TASK ITEM: According to the court ruling on the sale of the charged property, for what amount did the 1st defendant sell the suit property to the 2nd defendant on August 3, 2007?

DOCUMENT EXTRACT:
========================================

56. There were existing injunctive orders restraining the 1st defendant from exercising its power of sale until it offsets the BDCS against the charge. In William Sapuro Kimanaa v National Bank of Kenya Limited & anor Nairobi (Milimani) HCCC No 1933 of 1999 (unreported) (Odunga’s Digest in Civil Case Law and Procedure Vol 2 page 210) Khamoni J stated that;“Where a court grants an injunction stopping a sale, alienation, dealing in, or with or otherwise interfering with the property until the suit filed is heard and determined, the subsequent issue of a fresh statutory notice does not give the defendant authority to ignore the mandatory injunctive court order as the parties must first clear the suit from their way. The holder of a statutory power of sale can only find the power useful if the suit property affected has no inhibition or restriction or injunctive court order, which must not necessarily be from the chargor or the person to whom the statutory notice was served.”

57. The fact is that the 1st defendant disobeyed the orders of October 19, 1999 when they proceeded to sell the suit property to the 2nd defendant on August 3, 2007 for Kshs 31,000,000/= by way of private treaty. This blatant disobedience of the court orders not only impeded the course of justice but also made it more difficult for the court to ascertain the truth over the 23 years this case has dragged in court.

========================================

STORED DATA:

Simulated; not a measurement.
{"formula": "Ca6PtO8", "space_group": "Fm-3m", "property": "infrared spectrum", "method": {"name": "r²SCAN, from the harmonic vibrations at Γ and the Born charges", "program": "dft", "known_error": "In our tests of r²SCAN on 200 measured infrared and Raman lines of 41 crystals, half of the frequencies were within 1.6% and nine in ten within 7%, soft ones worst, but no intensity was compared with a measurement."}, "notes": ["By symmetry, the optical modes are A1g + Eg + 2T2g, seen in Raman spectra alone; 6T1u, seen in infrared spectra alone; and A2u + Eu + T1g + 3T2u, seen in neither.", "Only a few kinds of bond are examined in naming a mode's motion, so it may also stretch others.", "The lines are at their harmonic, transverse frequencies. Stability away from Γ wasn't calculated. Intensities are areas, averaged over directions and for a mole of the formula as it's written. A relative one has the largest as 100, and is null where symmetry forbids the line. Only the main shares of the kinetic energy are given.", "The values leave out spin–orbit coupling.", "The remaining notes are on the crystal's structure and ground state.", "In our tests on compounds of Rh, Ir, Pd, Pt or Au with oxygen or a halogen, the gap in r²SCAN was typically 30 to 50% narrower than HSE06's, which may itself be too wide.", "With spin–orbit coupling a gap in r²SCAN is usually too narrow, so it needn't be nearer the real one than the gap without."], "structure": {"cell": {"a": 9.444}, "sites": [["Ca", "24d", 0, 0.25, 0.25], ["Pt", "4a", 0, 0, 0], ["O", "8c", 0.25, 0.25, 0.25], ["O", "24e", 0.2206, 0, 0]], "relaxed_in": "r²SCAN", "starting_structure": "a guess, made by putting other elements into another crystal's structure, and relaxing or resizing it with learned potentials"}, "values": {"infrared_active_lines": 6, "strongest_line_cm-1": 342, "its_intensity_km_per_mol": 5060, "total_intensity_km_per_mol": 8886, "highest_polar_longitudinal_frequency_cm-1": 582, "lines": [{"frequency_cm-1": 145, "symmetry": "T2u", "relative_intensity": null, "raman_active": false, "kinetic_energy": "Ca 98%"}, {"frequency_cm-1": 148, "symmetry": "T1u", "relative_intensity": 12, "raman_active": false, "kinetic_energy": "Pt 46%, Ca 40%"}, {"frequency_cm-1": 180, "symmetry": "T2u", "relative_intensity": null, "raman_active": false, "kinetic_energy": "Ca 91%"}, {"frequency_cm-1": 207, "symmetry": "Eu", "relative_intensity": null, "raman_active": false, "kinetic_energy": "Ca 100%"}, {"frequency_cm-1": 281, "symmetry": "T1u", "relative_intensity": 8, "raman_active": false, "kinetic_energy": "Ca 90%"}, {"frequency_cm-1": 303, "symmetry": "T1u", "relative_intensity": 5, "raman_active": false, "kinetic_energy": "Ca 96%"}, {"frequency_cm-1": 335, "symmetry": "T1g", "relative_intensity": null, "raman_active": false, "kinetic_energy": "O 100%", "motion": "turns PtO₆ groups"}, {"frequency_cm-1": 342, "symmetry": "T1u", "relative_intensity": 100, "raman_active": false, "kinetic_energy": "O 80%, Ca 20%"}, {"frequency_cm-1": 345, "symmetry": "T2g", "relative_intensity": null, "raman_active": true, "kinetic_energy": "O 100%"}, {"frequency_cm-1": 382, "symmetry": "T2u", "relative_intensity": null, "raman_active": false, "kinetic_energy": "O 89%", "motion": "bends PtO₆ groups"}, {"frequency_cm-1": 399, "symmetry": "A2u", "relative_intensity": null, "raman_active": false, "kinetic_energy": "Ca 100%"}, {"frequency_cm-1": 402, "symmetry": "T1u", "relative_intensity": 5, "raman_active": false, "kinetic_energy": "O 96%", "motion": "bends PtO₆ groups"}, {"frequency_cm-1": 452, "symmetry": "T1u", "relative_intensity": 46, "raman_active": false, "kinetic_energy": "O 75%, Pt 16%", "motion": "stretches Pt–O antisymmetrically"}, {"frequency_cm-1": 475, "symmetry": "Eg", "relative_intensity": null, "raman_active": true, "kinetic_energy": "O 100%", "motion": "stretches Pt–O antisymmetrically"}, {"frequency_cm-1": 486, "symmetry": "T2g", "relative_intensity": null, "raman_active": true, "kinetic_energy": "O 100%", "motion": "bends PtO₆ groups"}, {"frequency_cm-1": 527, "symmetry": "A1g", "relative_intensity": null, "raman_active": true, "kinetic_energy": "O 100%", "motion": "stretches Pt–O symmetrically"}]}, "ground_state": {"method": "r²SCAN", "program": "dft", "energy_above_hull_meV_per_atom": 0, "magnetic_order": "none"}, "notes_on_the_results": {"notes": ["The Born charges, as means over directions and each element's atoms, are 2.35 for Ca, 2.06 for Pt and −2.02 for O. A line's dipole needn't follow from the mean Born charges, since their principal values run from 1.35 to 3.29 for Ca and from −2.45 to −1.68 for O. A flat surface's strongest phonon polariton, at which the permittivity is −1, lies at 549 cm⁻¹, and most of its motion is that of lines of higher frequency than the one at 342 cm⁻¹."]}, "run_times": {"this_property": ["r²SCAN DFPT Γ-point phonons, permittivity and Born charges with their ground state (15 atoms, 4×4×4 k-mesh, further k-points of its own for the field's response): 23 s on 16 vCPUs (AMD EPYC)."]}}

========================================

WRITTEN ANSWER: Kshs 31,000,000/=